After testing zabbix server extensively in a lab environment (in a lab
practive I gave out to my students) I've found that under many circunstances
'/etc/init.d/zabbix-server restart' fails to start Zabbix properly.

In the lab environment we had configured the following in zabbix_server.conf:

StartPingers=10
StartDiscoverers=10

This lead to over 40 processes being spawned by zabbix_server. 
However, when the 'stop' action was called the child processes where not
killed on time.  In this case  2 second timeframe defined for the 'restart'
action in the init.d script seems no to be enough time for Zabbix to stop.

To reproduce this just set StartPingers and StartDiscoverers to a very large
value (100), execute the restart action and then look at the process list.
Zabbix_server is either not there or only the (dying) child processes are
there.

Consequently, there is a race condition in which the 'start' action fails
because the zabbix-server is actually stopping all of its childs and the
'stop' action has not yet finished.

I have patched the zabbix script in order to make the 'restart' action more
effectively by:

- (A) introducing a 'running' function to determine if the zabbix-server is up
- (B) introducing a 'force_stop' function to try to kill the server 'the
  hardway'
- changing the '2' second value to a variable (DODTIME) defined in the script
  header.
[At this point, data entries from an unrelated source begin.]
DFT results

Compound, Symmetry, Method, Result
Ga3Rh2Sc2Ge, Cm, DFT (r2SCAN), interband ε2 at 3 eV 12; interband ε2 at 5 eV 9.4
TmDy3Li4Te8, R-3m, r2SCAN+rVV10, m*_DOS (electrons) 0.91 m_e; effective density of states in the conduction band at room temperature 2.2e+19 cm^-3; CB1–CB2 separation 0.01 eV; hole effective mass mh* 0.57 m_e; mdh* 1.8 m_e; hole effective density of states (Nv) at room temperature 6.1e+19 cm^-3
IrRhTi4, C2/m, DFT (r2SCAN), volume per atom 15.2 Å^3/atom
Hf3NbSe8, R-3m, r2SCAN+rVV10, average Bader volume of Hf 13.0 Å^3; average Bader volume of Nb 13.7 Å^3; average Bader volume of Se 31.0 Å^3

DFT results

compound; symmetry; system; functional; remark; density of states N(E) averaged over approximately EF ± 0.2 eV [states/eV per atom]
CuSrGe; I41md; (110)-oriented surface, d_slab = 12.1 Å; PBEsol; -; 0.616
Pt2YCa; P4/mmm; (110)-oriented surface, d_slab = 7.3 Å; r²SCAN+SOC; doubtful; 0.545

Calculated properties

* AlAsIn4Sb4 (R3m): HSE06 volume 32.5 Å³/atom
* HfO4Sn (Cmmm): HSE06 calculated band gap 4.17 eV
* N4TaTi2Zr (P2/m): PBEsol lowest optical phonon at the zone centre (negative if imaginary) 125.9 cm⁻¹
* AlAu3Pd4 (I4/mmm): r²SCAN+SOC calculated band gap 0.00 eV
Task: estimate the DFT (PBEsol) result for Sb substituting for Se in Y<sub>2</sub>CSe (P6<sub>3</sub>/mmc, #194) (1 in 8).
Answer: ΔE<sub>sub</sub> 3.0 eV

Task: estimate the DFT (PBEsol) result for P substituting for S (site 2 of 4) in a sheet of TaMo3S4Se4 (1 in 12).
Answer: ΔE<sub>sub</sub> 1.8 eV

Task: estimate the PET-MAD-S 1.6 (machine-learned potential) result for Ga substituting for In in radium indium phosphide (RaIn<sub>2</sub>P<sub>2</sub>) (P6<sub>3</sub>/mmc, #194) (1 in 12).
Answer: ΔE<sub>sub</sub> 0.2 eV

Task: estimate the hybrid DFT (HSE06) result for Hf substituting for Sc in intermetallic Sc<sub>2</sub>MoAl<sub>3</sub> (R-3m, #166) (1 in 16) (remark: doubtful: it includes the strain energy of another functional's geometry).
Answer: ΔE<sub>sub</sub> 0.1 eV

Q: What does DFT (LDA) give for Se substituting for N in scandium indium gallium nitride (Sc<sub>4</sub>InGaN<sub>2</sub>) (P-6m2, #187) (1 in 8) (remark: doubtful: it includes the strain energy of another functional's geometry)?
A: The ΔE<sub>sub</sub> is 2.9 eV.

Q: What does DFT (r2SCAN) give for Cl substituting for O (3-fold site) in calcium platinum gold oxide (CaPt<sub>2</sub>AuO<sub>6</sub>) (C2/m, #12) (1 in 18)?
A: The ΔE<sub>sub</sub> is 2.3 eV.

Task: estimate the r2SCAN+rVV10 result for Co substituting for Si (site 3 of 5) in SiGe (Pmm2, #25) (1 in 16).
Answer: ΔE<sub>sub</sub> 1.8 eV

Task: estimate the mBEEF result for Sb substituting for Nb in palmierite-type Ba3Nb2O8 (R-3m) (1 in 4) (remark: doubtful: it includes the strain energy of another functional's geometry).
Answer: ΔE<sub>sub</sub> 5.5 eV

K3Ag2MnCl9 [P-3m1, No. 164] by r2SCAN+U+rVV10 -> magnetic moment 0.00 Bohr magnetons per atom
NiMn2Se3 [P21/m, No. 11] by r2SCAN+rVV10 -> magnetic moment 0.00 Bohr magnetons per atom
VMo2S4 [C2/m, No. 12] by r²SCAN -> magnetic moment 0.00 Bohr magnetons per atom
Pa6CBr15 [Im-3m, No. 229] by r2SCAN+rVV10 -> magnetic moment 0.14 Bohr magnetons per atom
La3CoSi3 [P-1] by r²SCAN -> magnetic moment 0.00 Bohr magnetons per atom
Ca4SiBi [C2/c] by r²SCAN -> magnetic moment 0.06 Bohr magnetons per atom
Ti9In2Ga [P4/mmm, No. 123] by r²SCAN -> magnetic moment 1.12 Bohr magnetons per atom
Ti2Mn2Fe2GaAl [P-4m2] by r²SCAN -> magnetic moment 1.04 Bohr magnetons per atom
LiBaNpTe3 [Cmcm, No. 63] by r2SCAN+rVV10 -> magnetic moment 0.00 Bohr magnetons per atom
Cs2TlTiCl6 [P-1, No. 2] by r2SCAN+U+rVV10 -> magnetic moment 0.10 Bohr magnetons per atom
AcCoIrO6 [P312] by r2SCAN+U -> magnetic moment 0.00 Bohr magnetons per atom
Ta3V8Au [P3m1, No. 156] by r²SCAN -> magnetic moment 0.00 Bohr magnetons per atom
At the r²SCAN level, Y2C3 [C2/m] shows a density of 5.05 g/cm³, a cohesive energy of 6.58 eV/atom and a states at Fermi level of 0.295 per eV per atom. Measurements on Y2C3 (Pu2C3 type, I-43d) find a density of 5.09 g/cm³ (X-ray density; prepared at 70 kbar, 1300 C, X-ray diffraction).
According to r²SCAN, Fe3Ga2 [I4/mmm, tetragonal] has a shear modulus of 40 GPa and a Young's modulus of 110 GPa.
At the r2SCAN+rVV10 level, Bi2TeSe5 [P1] shows a formation energy of -0.26 eV/atom.
According to HSE06, Li3Ni2As2Cl [I4/mmm, tetragonal] has a calculated band gap of 0.00 eV.
At the r²SCAN level, Ag2ScRuO5 [P1, triclinic] shows a density of 5.97 g/cm³, an energy above competing phases of 35 meV/atom, a cohesive energy of 4.88 eV/atom and a states at Fermi level of 0.23 per eV per atom.
At the r2SCAN+U level, In2MoO5 [P21/c] shows a largest atomic moment of 1.05 μB, a magnetisation of 0.00 T and a lead of parallel spins over the best other order of -194 meV per magnetic atom.
According to r2SCAN+rVV10, SrHg2As2 [P-3m1, trigonal] has a volume of 25.8 Å³/atom.
According to r2SCAN+rVV10, In2SiSe5 [Pnnm, orthorhombic] has a density of 4.73 g/cm³, an energy above competing phases of 22 meV/atom and a cohesive energy of 3.54 eV/atom.
According to r²SCAN, a (31-42) slab of TiMo4Mn3 [R-3m, rhombohedral] has a surface energy of 2.54 J/m2.
At the r²SCAN level, the (0001) surface of Li2VMo3N6 [P6322] shows a surface energy of 2.28 J/m2.
At the r2SCAN+rVV10 level, Ti3As4 [C2/m, monoclinic] (remark: the magnetic order is undecided) shows a net magnetic moment of 0.00 μB/atom.
At the r2SCAN+rVV10 level, Mg2(SO4)S [P-1, triclinic] shows a net magnetic moment of 0.00 μB/atom.
According to r2SCAN+rVV10, Sb2S [R-3m, rhombohedral] has a formation energy of 0.33 eV/atom.
According to r2SCAN+rVV10, copper iron diselenide (CuFeSe2) [P1, triclinic] has a bulk modulus of 73 GPa.
At the r²SCAN level, a (210) slab of FePdP [Pnma, orthorhombic] shows a surface energy of 1.25 J/m2.
At the HSE06 level, RbBi3S5 [Pnma, orthorhombic] shows a calculated least direct gap of 2.03 eV and a calculated band gap with spin-orbit coupling of 1.59 eV.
BiSbTe3 (Cm), Cm configuration, 41% heteroatomic pairs by PET-OMat-S+D3(BJ) (machine-learned potential) => polycrystalline shear modulus in the Voigt-Reuss-Hill approximation 16.66 GPa, Hill-averaged Young's modulus 43.32 GPa, Poisson's ratio (Hill) 0.300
DFT results

| Compound | Symmetry | System | Functional | Result |
|---|---|---|---|---|
| Ba4Sr2AlGaO2 | I4/mmm | - | hybrid DFT (HSE06) | DOS within ~0.4 eV of E_F 0.505 states/eV per atom; G_VRH 22.33 GPa; VRH-averaged elastic modulus E 55.28 GPa; highest Γ-point phonon frequency of the simulation cell 357.0 cm⁻¹; ν_VRH 0.238; longitudinal wave velocity of the polycrystalline aggregate 3.761 km/s |
| orthorhombic Y3RhPd2InSn2 | Amm2 | (110) facet, 3.6 Å slab | hybrid DFT (HSE06) | electron work function 3.3 eV |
HSE06 hybrid DFT gives RbNaGe2O5 (Pna21) a theoretical energy gap of 4.83 eV.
Simulation summary

r2SCAN+rVV10 run on Na4Ge2Te5 (space group P-1) finished: bulk modulus = 20 GPa
r²SCAN run on NaScSi2O6 (space group C2/c) finished: bulk modulus = 112 GPa
r²SCAN run on Hf6CoGa2 (space group P-62m) finished: bulk modulus = 127 GPa
r2SCAN+U+rVV10 run on cryolite-type Na3CuF6 finished: bulk modulus = 58 GPa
Computed values

According to HSE12, the (110) surface of Mo9W (space group P4/mmm) (film 6.6 angstroms in thickness) has a work function φ of 4.84 eV.
According to hybrid DFT (HSE06), the (010) surface of orthorhombic SnPd2 (film 8.7 angstroms in thickness) has a work function φ of 4.63 eV.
Simulation summary

| crystal | method | remark | electron barrier [eV] | hole barrier [eV] |
|---|---|---|---|---|
| Ti (10-10) (P63/mmc) on ZrO2 (110) (P21/c) | r2SCAN+rVV10 with HSE06 band edges | this method failed a lab check: a barrier's change between two metals on one substrate | 1.18 | 4.02 |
Calculated properties

When Ba2ScZrO6 (space group Fm-3m) is calculated with HISS, the calculated band gap is 0.00 eV.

This value could (potentially) be set by sourcing an external
  configuration file (think /etc/default/zabbix-server)

- use function (A) to stop the server only if present (optimisation)
- use function (A) after the server is supposedly stopped to try to determine
  if its running, if it is then try to kill it (using (B))
[ Note: Additionally, there are several functions to detect children and to
kill them too ]

- introduce a 'status' action which makes use of (A)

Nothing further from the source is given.